When businesses in California are facing litigation—either as a plaintiff or defendant—decision makers probably know that they might be in for a long process. Although in many cases, the parties remain open to negotiation to attempt to find ways to resolve the legal dispute, that might be occurring in the background as the actual litigation process plays out. One key part of any legal case is the “discovery” phase.

So, what is “discovery”? Well, in essence, this is the stage of the case that occurs after preliminary complaints and answers have been filed, when the parties in the case can begin to gather more information from each other about the claims and facts that will be part of the litigation. Typically, discovery occurs by use of the following mechanics: “depositions,” “interrogatories” and requests for documentation.

Discovery mechanics

Depositions can be quite involved and time-consuming for both parties. Depositions are similar to testifying in court but, instead, they usually occur in a conference room at one of the attorney’s offices. In short, a deposition is when a potential witness in the case is called to answer questions directly from an attorney on the other side of the case—just like being a witness in the courtroom. However, depositions are a bit less formal, although there is a court reporter present to record the testimony.

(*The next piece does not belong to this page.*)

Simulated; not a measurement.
{"material": "amorphous SiO₂/largely crystalline HfO₂ with an oxide layer of Tl, at 3.6×10¹⁴ cations/cm²", "family": "thinner and thicker dipole layers between amorphous silica and largely crystalline hafnia", "design": {"dopant": "Tl", "codopant": null, "share": 50, "cations": 4}, "added_cations_1e14_per_cm2": {"Tl": 3.63}, "method": "Learned potentials made this structure. NEP89 quenched the two films, and PET-MAD relaxed them, and then, with every mass set to 25 u, melted the middle of the stack at 5000 K, held it at 3200 K for 4.5 ps, cooled it to 1400 K in 9 ps and then to 100 K, and relaxed it. r²SCAN at 500 eV (PAW, Γ point, dipole correction) then relaxed it for up to 12 steps, towards 0.12 eV/Å. Atoms tagged 0 stayed where the potentials put them, and those tagged 2 moved as one body. The undoped stacks' and crystalline oxides' values were calculated beforehand in the DFT code, with the same PAW files. A threshold shift is the vacuum step of a blank, which is the same stack with a layer of HfO₂, less this stack's. The blank's layer has as many cations as this one. What HSE06 adds to the blank is taken from a blank with eight. No cell was tested for whether bonds still join the silica to the hafnia.", "check_against_measurements": "At this dose the method failed its check. With La, Al and Y, mean shifts from the blank were 0.165 V off, where predicting no shift gives 0.166, though the three came out in the measured order. From the stack with no layer, which wasn't the check's zero, they were 0.05 V off. The measured values were interpolated or scaled from other doses, and the other elements and quantities are unchecked at this one. No measured shift was compared for Tl.", "limits": "There is no silicon channel, gate metal or fixed charge, and the layer was put at the interface by hand. The potentials have no explicit long-range electrostatics. PET-MAD's energies favour large dipoles more than r²SCAN's do, so it probably exaggerates differences between layers. The slab's free faces can set its gap. The melt's height is fixed by an assumed volume for each oxide, which the added thickness mostly repeats.", "note": "This is one small glass. Its step scatters from glass to glass by 0.6 to 1.2 V, depending on the layer, so only the mean of many is a prediction. A state's shares are as the DFT code divides it among the atoms, and another division would give other shares.", "zero_of_the_shifts": "The blank only adds HfO₂ to HfO₂, which should shift nothing, yet its vacuum step lies 0.21 ± 0.05 V from that of the stack with no layer, for an unknown cause. So the zero of these shifts is unsure by about that much, and those from the blank were mostly more negative than the measured ones.", "threshold_shift_of_all_cells_V": {"mean": -0.675, "standard_error": 0.078, "cells": 127, "mean_from_the_stack_with_no_layer": -0.463}, "r2SCAN": {"vacuum_step_hafnia_less_silica_eV": -0.738, "slab_gap_eV": 4.068, "highest_filled_state_shares": {"O": 0.79, "Si": 0.0, "Hf": 0.04, "Tl": 0.17}, "lowest_empty_state_shares": {"O": 0.46, "Si": 0.0, "Hf": 0.5, "Tl": 0.03}, "threshold_shift_V": -0.534, "largest_force_left_eV_per_angstrom": 0.04, "dopants": {"Tl": {"effective_coordination_number": 4.94, "oxygen_bond_angstrom": 2.748, "share_of_its_oxygens_on_Si": 0.32, "share_of_its_oxygens_on_Hf": 0.77}}, "Si_O_Si_bridges": 45, "oxygens_on_one_Si": 6, "O_O_bonds": 0}, "structure_from_the_learned_potentials": {"cell_angstrom": [10.5, 10.5, 28.0], "elements": "O Si O O O Si Si Si Si O O Si O O O O Si O O O O O O Si O Si O O O O O Si O O O O Si O O Si O O Si O Si Si O O O Si Si Si Si O Si Si O Si O O O Si Si O O O O O O O O O O Hf O O O Hf Hf Hf O O O Hf O O O O Hf Hf Hf Hf O Hf Hf O O O O O Hf Hf O O O Hf Hf Hf O O O O O O O Hf O O O O O O O Hf O O Hf Hf Hf O O Hf O O O O Hf O O O O O O Hf Tl Tl Tl O O Tl", "tags": "100111011111110000011000110101110111101010111000010100011101000001110001222211122121211111112122112221212221222211121112211212122111221122112212111111", "positions_angstrom": [[5.3, 10.017, 12.806], [4.524, 10.298, 6.033], [1.972, 4.996, 6.579], [3.285, 0.152, 9.873], [2.323, 2.468, 10.188], [4.727, 2.951, 12.319], [3.104, 3.962, 7.15], [10.278, 6.753, 12.306], [5.659, 8.936, 11.67], [1.059, 8.798, 10.191], [8.768, 6.519, 12.872], [0.804, 9.344, 11.697], [3.742, 1.658, 12.189], [7.52, 2.737, 10.286], [4.598, 0.019, 7.671], [3.506, 0.895, 5.37], [0.924, 6.164, 7.045], [7.426, 4.479, 6.426], [9.435, 8.549, 8.743], [3.043, 6.056, 13.185], [7.298, 9.063, 11.546], [1.912, 10.171, 6.975], [0.801, 6.593, 8.614], [9.848, 1.529, 6.378], [2.642, 0.564, 14.906], [7.856, 5.219, 12.479], [3.828, 8.836, 5.809], [8.221, 1.07, 12.304], [4.62, 3.964, 6.482], [0.512, 5.481, 12.941], [2.155, 4.862, 11.084], [0.072, 7.686, 9.516], [3.237, 8.404, 8.328], [6.237, 2.53, 12.508], [6.827, 5.088, 13.675], [4.439, 3.783, 13.686], [2.74, 1.119, 11.017], [7.57, 10.186, 7.627], [8.617, 3.728, 12.465], [2.565, 8.672, 6.853], [9.766, 9.673, 12.012], [9.697, 3.078, 6.784], [7.689, 2.517, 11.871], [5.154, 7.483, 12.253], [4.154, 7.191, 13.538], [2.15, 1.126, 6.253], [9.974, 0.565, 7.691], [9.91, 5.659, 6.661], [6.497, 2.114, 7.014], [3.071, 3.938, 10.128], [7.138, 0.727, 6.443], [8.394, 10.224, 11.429], [8.919, 4.444, 7.132], [8.658, 4.427, 8.751], [4.135, 9.626, 8.956], [7.344, 4.233, 9.671], [5.194, 9.075, 10.081], [2.007, 4.904, 12.719], [6.092, 4.233, 8.629], [1.643, 0.219, 11.859], [2.488, 2.455, 7.149], [8.942, 10.105, 8.509], [6.124, 3.7, 7.085], [1.508, 7.546, 6.371], [8.492, 1.073, 5.598], [7.266, 5.277, 10.932], [8.638, 0.241, 9.935], [9.978, 6.81, 10.725], [3.309, 4.565, 8.615], [6.03, 0.002, 5.497], [0.724, 1.404, 5.521], [4.493, 3.789, 10.94], [3.422, 2.782, 20.812], [5.172, 3.898, 21.093], [10.426, 5.309, 20.611], [5.166, 5.269, 22.562], [0.351, 9.721, 16.643], [7.793, 2.684, 17.626], [6.877, 9.486, 17.726], [6.925, 1.316, 22.203], [6.923, 0.059, 20.621], [8.299, 4.222, 18.864], [1.671, 0.019, 22.575], [6.826, 5.744, 18.428], [6.92, 8.033, 20.804], [8.386, 0.114, 16.941], [1.803, 9.021, 18.976], [6.667, 4.471, 16.802], [4.602, 10.164, 14.717], [4.69, 1.366, 19.022], [9.907, 10.409, 18.318], [3.172, 2.585, 15.033], [3.411, 5.309, 20.611], [0.38, 2.842, 17.873], [8.676, 3.897, 21.096], [8.669, 5.272, 22.563], [3.426, 8.538, 13.994], [5.005, 3.492, 18.998], [8.678, 0.02, 22.573], [5.173, 0.02, 22.576], [5.17, 9.15, 21.103], [3.492, 4.803, 18.206], [3.419, 0.058, 20.619], [3.374, 9.138, 16.692], [10.425, 2.782, 20.814], [3.416, 6.56, 22.197], [1.673, 3.9, 21.1], [3.444, 8.099, 18.371], [10.424, 0.06, 20.615], [10.419, 8.034, 20.807], [5.176, 2.462, 22.622], [1.665, 7.713, 22.626], [7.292, 7.428, 17.641], [5.095, 9.405, 18.934], [1.489, 2.412, 16.26], [3.424, 1.313, 22.203], [4.927, 1.62, 14.997], [2.442, 6.463, 17.789], [9.23, 1.808, 18.71], [1.675, 2.462, 22.63], [5.17, 7.71, 22.625], [0.815, 8.002, 12.673], [3.62, 1.381, 17.528], [6.918, 6.563, 22.192], [4.892, 6.304, 18.506], [6.915, 5.308, 20.607], [5.542, 4.802, 15.12], [8.671, 9.15, 21.099], [10.425, 1.311, 22.203], [6.383, 1.203, 18.068], [4.92, 6.604, 14.86], [2.075, 0.199, 16.809], [6.927, 2.783, 20.809], [8.666, 7.712, 22.624], [3.826, 4.164, 16.292], [1.12, 1.1, 18.412], [1.668, 9.15, 21.1], [3.418, 8.033, 20.813], [9.353, 3.11, 16.491], [1.732, 3.976, 18.88], [1.669, 5.27, 22.573], [8.674, 2.463, 22.63], [8.612, 9.116, 19.044], [10.419, 6.564, 22.196], [10.382, 6.666, 18.414], [10.228, 2.135, 14.309], [8.615, 9.234, 14.897], [6.065, 9.476, 15.907], [1.989, 3.524, 13.561], [1.505, 7.514, 15.377]]}, "structure_after_r2SCAN": {"cell_angstrom": [10.5, 10.5, 28.0], "elements": "O Si O O O Si Si Si Si O O Si O O O O Si O O O O O O Si O Si O O O O O Si O O O O Si O O Si O O Si O Si Si O O O Si Si Si Si O Si Si O Si O O O Si Si O O O O O O O O O O Hf O O O Hf Hf Hf O O O Hf O O O O Hf Hf Hf Hf O Hf Hf O O O O O Hf Hf O O O Hf Hf Hf O O O O O O O Hf O O O O O O O Hf O O Hf Hf Hf O O Hf O O O O Hf O O O O O O Hf Tl Tl Tl O O Tl", "tags": "100111011111110000011000110101110111101010111000010100011101000001110001222211122121211111112122112221212221222211121112211212122111221122112212111111", "positions_angstrom": [[5.206, 10.087, 12.761], [4.524, 10.298, 6.033], [1.972, 4.996, 6.579], [3.273, 0.155, 9.862], [2.279, 2.477, 10.144], [4.621, 2.99, 12.331], [3.104, 3.962, 7.15], [10.153, 6.782, 12.281], [5.606, 8.994, 11.655], [1.035, 8.783, 10.2], [8.65, 6.582, 12.858], [0.746, 9.368, 11.687], [3.66, 1.686, 12.172], [7.47, 2.777, 10.315], [4.598, 0.019, 7.671], [3.506, 0.895, 5.37], [0.924, 6.164, 7.045], [7.426, 4.479, 6.426], [9.435, 8.549, 8.743], [2.897, 6.132, 13.102], [7.248, 9.101, 11.574], [1.912, 10.171, 6.975], [0.801, 6.593, 8.614], [9.848, 1.529, 6.378], [2.384, 0.725, 14.821], [7.718, 5.296, 12.468], [3.828, 8.836, 5.809], [8.112, 1.108, 12.293], [4.62, 3.964, 6.482], [0.378, 5.494, 12.877], [2.055, 4.887, 11.014], [0.055, 7.677, 9.516], [3.237, 8.404, 8.328], [6.128, 2.57, 12.534], [6.611, 5.241, 13.595], [4.296, 3.864, 13.656], [2.693, 1.132, 10.982], [7.57, 10.186, 7.627], [8.461, 3.798, 12.522], [2.565, 8.672, 6.853], [9.722, 9.754, 11.991], [9.697, 3.078, 6.784], [7.579, 2.566, 11.904], [5.007, 7.564, 12.191], [3.945, 7.332, 13.432], [2.15, 1.126, 6.253], [9.974, 0.565, 7.691], [9.91, 5.659, 6.661], [6.497, 2.114, 7.014], [3.014, 3.953, 10.116], [7.138, 0.727, 6.443], [8.335, 10.27, 11.422], [8.919, 4.444, 7.132], [8.658, 4.427, 8.751], [4.135, 9.626, 8.956], [7.335, 4.259, 9.667], [5.22, 9.11, 10.046], [1.882, 4.956, 12.643], [6.092, 4.233, 8.629], [1.593, 0.236, 11.809], [2.488, 2.455, 7.149], [8.942, 10.105, 8.509], [6.124, 3.7, 7.085], [1.508, 7.546, 6.371], [8.492, 1.073, 5.598], [7.222, 5.337, 10.89], [8.596, 0.255, 9.919], [9.893, 6.815, 10.695], [3.309, 4.565, 8.615], [6.03, 0.002, 5.497], [0.724, 1.404, 5.521], [4.418, 3.825, 10.946], [3.034, 3.032, 20.683], [4.784, 4.149, 20.964], [10.037, 5.559, 20.483], [4.777, 5.52, 22.433], [-0.003, 9.971, 16.492], [7.482, 2.896, 17.476], [6.531, 9.725, 17.66], [6.537, 1.566, 22.074], [6.534, 0.309, 20.492], [7.934, 4.431, 18.757], [1.283, 0.27, 22.446], [6.462, 5.948, 18.325], [6.531, 8.283, 20.675], [8.02, 0.38, 16.836], [1.429, 9.247, 18.83], [6.371, 4.664, 16.696], [4.337, 10.286, 14.61], [4.334, 1.612, 18.886], [9.567, 10.657, 18.191], [2.987, 2.719, 15.027], [3.022, 5.56, 20.483], [0.066, 3.063, 17.719], [8.288, 4.148, 20.967], [8.281, 5.522, 22.434], [3.171, 8.679, 13.812], [4.624, 3.734, 18.871], [8.289, 0.27, 22.444], [4.784, 0.27, 22.447], [4.782, 9.4, 20.974], [3.127, 5.033, 18.074], [3.031, 0.308, 20.49], [3.036, 9.291, 16.574], [10.036, 3.033, 20.685], [3.028, 6.811, 22.068], [1.284, 4.15, 20.971], [3.084, 8.3, 18.281], [10.036, 0.31, 20.486], [10.03, 8.284, 20.678], [4.788, 2.713, 22.494], [1.276, 7.963, 22.498], [6.94, 7.642, 17.596], [4.719, 9.644, 18.805], [1.209, 2.633, 16.139], [3.035, 1.563, 22.074], [4.714, 1.711, 14.938], [2.073, 6.686, 17.663], [8.922, 2.056, 18.577], [1.287, 2.712, 22.501], [4.782, 7.96, 22.496], [0.69, 8.018, 12.646], [3.304, 1.627, 17.355], [6.529, 6.813, 22.063], [4.521, 6.525, 18.386], [6.527, 5.559, 20.479], [5.29, 5.017, 15.028], [8.282, 9.401, 20.97], [10.036, 1.562, 22.074], [6.033, 1.443, 17.978], [4.708, 6.83, 14.789], [1.753, 0.367, 16.704], [6.538, 3.034, 20.68], [8.278, 7.963, 22.495], [3.563, 4.396, 16.185], [0.797, 1.315, 18.278], [1.28, 9.401, 20.971], [3.03, 8.284, 20.684], [9.046, 3.331, 16.351], [1.372, 4.208, 18.752], [1.281, 5.521, 22.445], [8.285, 2.713, 22.501], [8.256, 9.374, 18.918], [10.03, 6.815, 22.068], [9.989, 6.911, 18.295], [10.096, 2.214, 14.214], [8.294, 9.427, 14.842], [5.747, 9.62, 15.844], [1.872, 3.572, 13.468], [1.221, 7.668, 15.297]]}, "run_times": ["melt and quench of 2 cells with the learned potential PET-MAD, 64 runs (150 atoms): 1,851 to 4,333 s each on 4 vCPUs (AMD EPYC, Intel Xeon).", "r²SCAN relaxation, 127 runs (150 atoms): 107 to 1,980 s each on 16 vCPUs (AMD EPYC, Intel Xeon).", "HSE06 single point, 4 runs (150 atoms): 478 to 861 s each on 16 vCPUs (AMD EPYC, Intel Xeon)."]}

“Interrogatories” is just a fancy legal word for written questions. The number of written questions that can be sent in any one set of interrogatories is usually limited, so making the questions as clear as possible is important. Requests for documentation, on the other hand, are just what it sounds like—a request for the other party to produce specifically identified documentation that might be important to developing the legal theories and facts that could be involved in the business litigation.